Internal Processes to Bolster Technical Assistance
Control and coordination
Tracking which TA providers were working with which Alliances, in what capacity (e.g., occasional conference calls, on-site meetings), and for what purpose was challenging. TA providers did not always make the NPO aware of when they started working with or finished working with Alliances. In response, the NPO found that assigning a designated staff member for TA coordination was essential. The team tasked to coordinating TA at the NPO functioned as content and community experts who understood the progress, challenges, and successes of each Alliance they oversaw. When an Alliance requested or made suggestions regarding potential TA, this team assessed the Alliance’s readiness and made suggestions regarding TA that could possibly assist. The team also on-boarded new TA providers, which alleviated the burden on Alliances to repeatedly explain their activities and marketplaces. This process allowed the NPO to provide essential information about the status of the Alliances’ work and the environment in which they operated before the TA provider started its work.
Frequent, structured communication between the NPO and TA providers occurred through a variety of vehicles. Communication channels included periodic calls (with either individual TA providers or groups of TA providers working in similar content areas), standardized tri-annual reports from TA providers that outlined how the provided TA was tied to Alliances’ specific measures of success, and e-newsletters.
Peer learning and cross-site sharing
Peer learning and cross-site sharing proved to be important mechanisms for advancing the Alliances’ progress. Informational webinars, interactive peer learning webinars, peer-to-peer meetings, and national meetings were successful cross-site and peer learning modes in AF4Q. National meetings in particular were a great opportunity to promote sharing between communities. National meetings allowed communities to share concerns and questions and receive feedback and guidance from Alliances who had expertise to share.

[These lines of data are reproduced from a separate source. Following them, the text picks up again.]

Computed values

formula, space group, case, functional, result
WTc3, "P63/mmc, no. 194", -, r2SCAN, volume per atom 14.7 Å³ per atom
LiCaLaWO6, "Pc, no. 7", -, r2SCAN, magnetic moment 0.00 μ_B/atom
Mg3B2O2, "R-3m, no. 166", -, r2SCAN, E_form -1.72 eV/atom
Cu2TaO4, P-1, -, r2SCAN+U+rVV10, "max. atomic moment 0.68 Bohr magnetons; μ_0M 0.00 T; lowest energy among non-FM spin configurations, referenced to FM -7 meV per magnetic atom"
GeSb4S7, C2/m, -, vdW-DF-cx, calculated band gap 0.42 eV
Al4SnTe4, "I-4, no. 82", -, r2SCAN+rVV10, volume per atom 31.0 Å³ per atom
CaIn2Se4, "R-3m, no. 166", -, "an optimally tuned hybrid (PBE-based, with a spin-orbit correction)", "offset of the lowest direct gap above the band gap, calculated with the optimally tuned hybrid 0.00 eV"
K2MgSnO4, P2/c, (10-1) surface, r2SCAN, r2SCAN molecular adsorption energy of H2 -0.09 eV
Ni7Si, "P4/mmm, no. 123", -, r2SCAN, rms Fermi velocity 2.38 10⁵ m/s; unscreened plasma frequency along a 3.77 eV; intraband plasma frequency for b-axis polarisation 3.77 eV; plasma energy along the c direction 2.64 eV
Cr22VReO72, Cm, -, r2SCAN+rVV10, magnetic moment 0.00 μ_B/atom
NaCa3Zr4N8, "R-3m, no. 166", -, r2SCAN, modulus of rigidity (G) 112 GPa; tensile modulus 273 GPa
GeSiHCl, "P3m1, no. 156", -, r2SCAN, modulus of rigidity (G) 13 GPa; tensile modulus 31 GPa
| Formula | Symmetry | Theory | Theoretical smallest direct gap [eV] |
|---|---|---|---|
| NaScSe2 | P-3m1 | DFT (PBEsol) | 1.793 |
| B2GaAl2N5 | I-4m2 | TM | 3.088 |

First-principles data

Crystal; Space group; System; Method; Remark; ω_max(Γ) [cm-1]; measured
Ge2HfNbO6; P4/mmm; -; MACE-MPA-0 (machine-learned potential); without LO-TO splitting; 737; -
CdHgSSe; R3m, No. 160; (0001) in-plane biaxial strain of -3%, no out-of-plane cell relaxation; PET-MAD-S 1.6 (machine-learned potential); without LO-TO splitting; 276; -
PbF2; Fm-3m; -; DFT-PBE; without LO-TO splitting; 236; highest zone-centre phonon = 257 cm⁻¹ (300 K, Raman scattering)
ScGa5N6; Cm, No. 8; -; GFN1-xTB (tight binding); without LO-TO splitting; 553; -
CaFCl; P4/nmm, No. 129; (001) biaxial strain, ε = -1.5%; DFT (LDA); without LO-TO splitting; 366; -
spinel zinc chromite; -; -; MACE-MPA-0 (machine-learned potential); "not the ground state; without LO-TO splitting"; 610; highest zone-centre phonon = 688 cm⁻¹ (cubic spinel, single crystal, 300 K, Raman scattering)
AgAuSe; Cmcm; -; optB88-vdW; "doubtful: it relaxed to a cell whose proportions differ from the given one's by over 8%; without LO-TO splitting"; 209; -
Al4As3Sb; Pmm2, No. 25; -; PET-OMat-S (machine-learned potential); without LO-TO splitting; 365; -
strontium lanthanum gallate; I4mm, No. 107; -; DFT-PBEsol; without LO-TO splitting; 648; SrLaGaO4 (alloy, I4/mmm): highest zone-centre phonon = 663.2 cm⁻¹ (300 K, infrared reflectance fit)
Cd4Hg2STe5; P3m1, No. 156; -; MACE-MPA-0 (machine-learned potential); without LO-TO splitting; 237; -
SnSiO4; Cmmm, No. 65; (010) biaxial strain, ε = -1%; DFT-PBEsol; without LO-TO splitting; 850; -
Li2CaMgP2O8; P-3, No. 147; -; DFT-PBE; without LO-TO splitting; 1072; -
CsCl-type ZrRu; -; -; DFT-PBE; without LO-TO splitting; 182; -
HgZnSSe; R3m; +1% biaxial strain in the (0001) plane; DFT (LDA); without LO-TO splitting; 277; -
CdI2-type stannic selenide; -; under an applied pressure of 4 GPa; PBE+D3(BJ); without LO-TO splitting; 246; -
Pb5Hg3S4Se4; R3m; -; PET-OMat-S (machine-learned potential); without LO-TO splitting; 241; -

DFT results

Formula & Space group & Functional & Drude plasma energy ħΩ_p [eV] & r.m.s. Fermi speed [×10⁵ m/s] & ρ·λ [×10⁻¹⁶ Ω m²] & Minimum unscreened plasma frequency [eV] & Highest plasma frequency ω$_p$ in any direction [eV] & Product of resistivity and electron mean free path along the most favourable axis [×10⁻¹⁶ Ω m²] \\
\hline
LaPt$_2$Al$_3$ & P6/mmm & DFT (r2SCAN) & 5.58 & 6.76 & 12.0 & 5.49 & 5.75 & 11.5 \\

Third-party evaluator to TA
The NPO engaged an external, third-party evaluator to assess the Alliance’s experience with the TA providers (both in terms of substance and responsiveness), as well as the NPO’s performance. This annual quantitative and qualitative survey was invaluable to improving how TA was delivered. The NPO was able to provide candid feedback to the TA providers about how the grantees viewed them. It also enabled the NPO to make mid-course corrections to internal processes. Conducting this honest assessment signaled to the Alliances that the NPO was absolutely committed to delivering and deploying TA to meet their needs. The survey also engendered a level of trust in that the NPO, since the NPO was willing to assess its performance in a transparent manner and share that information with RWJF.

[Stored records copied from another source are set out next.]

Calculated properties

We ran DFT (r2SCAN) on MgS [F-43m] (partner: Ag(001)) and found that its work of adhesion to Ag(001) by r2SCAN is 0.46 J/m², its wetting ratio with Ag(001) by r2SCAN is 0.23 and its energy of the interface with Ag(001) by r2SCAN is 1.21 J/m².

We ran DFT (r2SCAN) on 4H-zinc sulphide [P6$_{3}$mc] (partner: Ag(001), face: (1 0 0)) and found that its work of adhesion to Ag(001) by r2SCAN is 0.54 J/m², its wetting ratio with Ag(001) by r2SCAN is 0.27 and its energy of the interface with Ag(001) by r2SCAN is 1.10 J/m².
First-principles data

compound & space group & method & result & measured \\
\hline
Mg2In2S5 & #164 & r2SCAN & computed smallest valence-to-conduction band separation at the same k-point 1.64 eV & - \\
Fe(SeO3)F & P21/c & r2SCAN+U & computed smallest valence-to-conduction band separation at the same k-point 2.77 eV & - \\
chalcopyrite ZnGeAs2 & I-42d & HSE06 & computed smallest valence-to-conduction band separation at the same k-point 1.12 eV; computed band gap including spin-orbit coupling 1.03 eV & band gap 1.15 eV \\
CuIn2AsTe2 & #119 & HSE06 & computed smallest valence-to-conduction band separation at the same k-point 0.57 eV; computed band gap including spin-orbit coupling 0.37 eV & - \\
corundum-type titanium(III) oxide & - & HSE06 & computed smallest valence-to-conduction band separation at the same k-point 0.48 eV & - \\
Pb2MoO5 & C2/m & HSE06 & computed smallest valence-to-conduction band separation at the same k-point 4.07 eV & - \\
GaAlSb2 & R3m & HSE06 & computed smallest valence-to-conduction band separation at the same k-point 1.00 eV; computed band gap including spin-orbit coupling 0.77 eV & - \\
Sr3AlSb3 & #64 & HSE06 & computed smallest valence-to-conduction band separation at the same k-point 1.03 eV; computed band gap including spin-orbit coupling 0.83 eV & band gap 0.7 eV \\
At the HSE06 level, Cs₂Cu₄TiMoTe₄Se₄ (C2) shows a calculated direct band gap of 1.10 eV and a calculated band gap including spin-orbit coupling of 1.10 eV.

| crystal | space group | case | theory | volume [Å3/atom] | experiment |
|---|---|---|---|---|---|
| NaCl-type lithium hydride | - | - | PET-OMAD-S (machine-learned potential) | 7.8 | volume 8.45 Å³/atom (diffraction) |
| orthorhombic Mo3Ta | Cmmm | - | PBE | 16.3 | - |
| fluorite-type In2Au | - | +0.8% (001) biaxial strain | PBE+D3 | 24.0 | unstrained In2Au (Fm-3m): volume 22.91 Å³/atom (diffraction) |
| PtGeO2 | R-3m | - | PET-OMat-S (machine-learned potential) | 12.7 | - |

Computed values

| Formula | Space group | experiment | Method | Remark | Enthalpy of formation [eV atom⁻¹] |
|---|---|---|---|---|---|
| η-AuSn4 | Ccce | AuSn4 (η, Aea2): formation enthalpy -38.7 kJ/mol (273 K) | DFT (PBE) | - | -0.1 |
| CaB3O3(OH)5·4H2O | P21/c | - | optB88-vdW | it relaxed far from the starting structure | -1.6 |
| rutile NiF2 | - | formation enthalpy -652 kJ/mol (rutile) | r2SCAN meta-GGA | - | -2.3 |
| cubic YCu | Pm-3m | formation enthalpy -39 kJ/mol | PBE+D3 | - | -0.2 |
First-principles data

We ran bond-order (force field) on wurtzite CdTe (P63mc) (+1% biaxial strain in the (11-20) plane) and found that its energy relative to the unstrained structure is 1.334 meV/atom and its mean in-plane stress (negative in compression) is 0.625 GPa.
Simulation summary

## ordered Hf$_{0.5}$Zr$_{0.5}$O$_2$ [I4$_1$/a, tetragonal]
DFT (PBEsol) results
volume per atom: 10.9 Å³ per atom

## Cu$_2$Ag$_3$Al [P2/m, monoclinic]
DFT-LDA results
volume per atom: 14.3 Å³ per atom

## In4SbAs3 [P-43m]
PET-MAD-S 1.6 (machine-learned potential) results
volume per atom: 30.0 Å³ per atom

## cuprite (Cu$_2$O)
rigid-ion Morse (force field) results
volume per atom: 13.0 Å³ per atom
measured: volume = 12.96 Å³/atom (diffraction)

## HfZrCl6 [P-31m]
DFT-LDA results
volume per atom: 24.1 Å³ per atom

## In2AlBAs4 [Pmm2]
DFT-LDA results
volume per atom: 22.0 Å³ per atom

## orthorhombic LaScO$_3$ [Pnma, orthorhombic]
DFT (PBE) results
volume per atom: 13.6 Å³ per atom
measured: volume = 13.31 Å³/atom (diffraction)

## MgAl$_7$ [R$\bar{3}$m, rhombohedral]
PET-MAD-S 1.6 (machine-learned potential) results
volume per atom: 16.6 Å³ per atom

## ZnTe [F$\bar{4}$3m, cubic]
PET-OMat-S (machine-learned potential) results
volume per atom: 29.5 Å³ per atom
measured: volume = 28.08 Å³/atom (diffraction)

## Ta3Al3C5 [Cm]
MACE-MPA-0 (machine-learned potential) results
volume per atom: 11.5 Å³ per atom

## VGe2Sb [R3m]
PET-MAD-S 1.6 (machine-learned potential) results
volume per atom: 19.8 Å³ per atom

## Hf$_3$SnSi$_2$Ge$_2$O$_{16}$ [Pmm2, orthorhombic]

Build grantee skills and capacity
It would have been easy for communities to become reliant on TA as consultants could be seen as an “extra set of hands” rendering TA as a crutch, rather than a strategy to build capacity for success. The NPO recognized that the ongoing impact of AF4Q work was partially dependent on the ability of Alliances to demonstrate, produce, and articulate tangible value to stakeholders and create streams of revenue for sustainability once AF4Q ended. TA specifically focused on sustainability may seem unnecessary at the start of a program due to a focus on program expectations; however, investing in the capacity of a community, organization, or individual to continue the work started under a grant is an important consideration for any funder. Funders should consider whether to invest resources in building the capacity of the grantee (e.g., leadership training). Alternatively, a funder should consider requiring a grantee to develop a business plan indicating how the grantee will sustain activities when the grant funding ends. Sustainability, of an organization or its work, is a key consideration at the start of a program.